Friday, August 11, 2006

Tomorrow Chip and I will have been married 11 years~ August 12, 1995. It was a wonderful day and time in our life. One of hope and optimism and the belief that anything in life was possible- simply because our hearts were joining as one.
As most of the world knows by now, I love weddings. It's been that way for a long time. My first set of stitches came when I dove under a table to get the small bouquet of flowers that my sister had tossed as we played, "Here Comes the Bride". I don't know what it is exactly; I think it's mostly about the details. I love seeing the "personality" of the couple and their tastes throughout the event. Maybe it's the colors and designs and the fact that almost everyone is always in a good mood. Maybe it's the flowers and decorations. Maybe it's about the cake...and sometimes on rare occasions, it's about the BUTTERCREAM.
Whatever it is, I have enjoyed looking through my own wedding photos and reliving the events of our day. We were married in the backyard of Chip's parents' home, by the pool, among the flowers. It was a casual, yet spiritual ceremony. It was a special occasion and one I would do again. I'd have a lot more ideas and opinions at this point in my life- just because I have lived and learned and fine-tuned my likes and wishes. I would probably wear the same dress, and even had it on yesterday and it still fits. Just thought I'd throw that in. It made me happy- in a really simple way. =)
The one thing I wouldn't change is my choice in marriage partners. The more years we mark together, the more I believe that I didn't totally "choose" Chip- but that God brought us together. We have seen each other at our best and worst...and I can honestly say that because of our love it is a beautiful thing either way. Love and marriage hasn't always been easy or a bed of roses for us. But I think that's what makes it more beautiful. I think that's what true love really is. Chip and I have had differences- different passions, different desires, different dreams. Yet, we have supported and encouraged and stood by one another in those differences. Those differences have helped shape who we have become as individuals- yet it is those same differences that has helped our love to deepen and grow.
To Chip- the greatest man in my life,
Happy wedding annivesary. I don't remember what the food tasted like at our reception. I don't remember caring that the rain was pouring down as we left our reception. However, I do remember thinking that nothing was impossible in life because we had each other. I know that God has been the one to give us strength and tolerance and devotion...and that He is all we've needed. No matter if it's good times or bad. I had no idea I could love you more than I did on our wedding day, and yet here we are, eleven years later. More in love, more in tune and more devoted to one another than ever. I wish for us more of that and look forward to seeing our love played out in reality- with great expectation. Yours forever.
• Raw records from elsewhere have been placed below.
P 0.244 -3.621 -6.866
Se -2.786 -8.367 -6.642
Se 1.749 -5.272 -6.402
Se -9.408 -5.183 -6.407
Se -3.259 -4.383 -6.255
Se 4.893 -6.796 -5.888
P -4.982 -1.336 -5.884
Se -6.006 -6.857 -5.767
P -4.81 -8.83 -5.665
P -1.507 -13.321 -4.692
Se -11.288 -7.795 -4.541
P -1.37 -6.054 -4.425
Se 0.084 -7.773 -4.307
Se -8.051 -9.397 -4.094
Se 3.033 -9.397 -4.05
P -6.472 -11.001 -3.655
P -6.618 -3.737 -3.652
Se 7.832 -6.616 -3.494
P -0.46 -12.023 -3.262
Se -2.088 -10.421 -3.183
Se -3.16 -6.725 -3.212
Se -2.089 -3.179 -3.075
P -0.379 -4.692 -3.042
P 3.21 -5.08 -2.821
P -8.079 -5.083 -2.723
P -0.702 -1.446 -2.545
P -0.568 -8.893 -2.427
P -8.29 -8.282 -2.096
P 2.943 -8.26 -2.051
Se 4.629 -6.726 -2.096
Se -6.633 -6.72 -2.045
Se -5.425 -2.948 -1.899
Se -5.418 -10.156 -1.839
P 8.935 -7.431 -1.693
P -1.991 -7.526 -1.458
Se -0.661 -13.129 -1.272
Se -0.52 -5.825 -1.05
Se 2.543 -4.08 -0.887
Se 2.498 -11.333 -0.803
P -7.266 -9.58 -0.665
P 3.965 -9.594 -0.648

One interstitial P atom (P33Se32, charge +3), loosely relaxed in r2SCAN+rVV10:
65
Lattice="-6.2172 0 -10.3264 11.1446 -7.3282 -0.0008 -11.1446 -7.3282 0.0008" pbc="T T T"
P 0.959 -5.015 -9.895
P -10.411 -5.007 -9.749
Se -8.845 -10.523 -9.643
Se -8.734 -3.369 -9.478
Se -5.443 -8.83 -9.153
Se -5.402 -1.63 -9.113
P -13.098 -9.604 -9.014
Se -11.374 -8.156 -8.632
P -3.84 -7.292 -8.559
Se -0.909 -4.404 -8.56
P -15.022 -7.377 -8.456
P -8.683 -5.525 -8.483
Se -0.908 -11.675 -8.383
Se 0.306 -7.935 -8.44
P 1.923 -6.295 -8.417
P -5.456 -13.233 -7.937
P -9.65 -9.412 -7.843
P -5.347 -5.91 -7.769
P 1.723 -9.477 -7.572
P -5.781 -10.017 -7.227
P -5.811 -2.767 -7.177
Se -4.134 -11.601 -7.062
Se -4.074 -4.22 -6.875
Se -2.916 -8.209 -6.718
P 0.25 -3.51 -6.728
P 0.288 -10.87 -6.64
Se -9.291 -5.154 -6.351
Se 1.731 -5.169 -6.4
Se -3.156 -0.766 -6.436
Se 4.715 -6.903 -6.099
Se -6.16 -6.965 -5.913
P -4.841 -8.787 -5.671
P -5.157 -1.377 -5.587
P -1.407 -13.237 -4.524
P -1.438 -5.84 -4.55
Se -0.014 -7.601 -4.381
Se -11.095 -7.645 -4.347
Se 2.969 -9.632 -3.974
Se -8.078 -9.428 -3.952
P -6.536 -11.127 -3.793
P -6.524 -3.839 -3.553
Se -3.261 -6.484 -3.373
Se 7.957 -6.583 -3.292
Se -2.053 -10.345 -3.24
P -0.383 -11.903 -3.129
P -0.417 -4.564 -3.094
Se -2.058 -2.98 -3.047
P 3.201 -5.255 -2.884
P -7.938 -5.198 -2.555
P -0.671 -8.695 -2.486
P -0.568 -1.376 -2.414
Se 4.634 -6.908 -2.295
Se -5.224 -10.431 -2.077
P 2.885 -8.372 -2.071
P -8.151 -8.349 -1.91
Se -6.453 -6.854 -1.9
Se -5.402 -2.877 -1.836
P -2.164 -7.35 -1.6
P 9.113 -7.344 -1.511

Sweetly~ Jody

5 comments:

Shawnna Samples said...

wow
Beautiful post
thanks for sharing

happy almost anniversary

Anonymous said...

Happy Anniversary Jody and Chip,
Thank you for the most touching email I have gotten in a long while. I have meant to write back to you, but this week has been full of ups and downs for me and I just haven't had the time to sit and do that. I have thought about you two and wondered if you have any pictures of Mom and Dad from your wedding day that you could email me? I remember you saying that two of the biggest hugs came from them.
Thinking of you tomorrow, please remember us in your prayers as we mark the one year without Mom.
Peace and love to you,
Jennifer

aimee said...
This comment has been removed by a blog administrator.
aimee said...

Happy Anniversary! I tried writing that and it totally messed up (hence, the deleted remark above)!
Have a sweet day!

Jenny said...

Happy Anniversary! May tomorrow mark the 11th of one hundred!!!!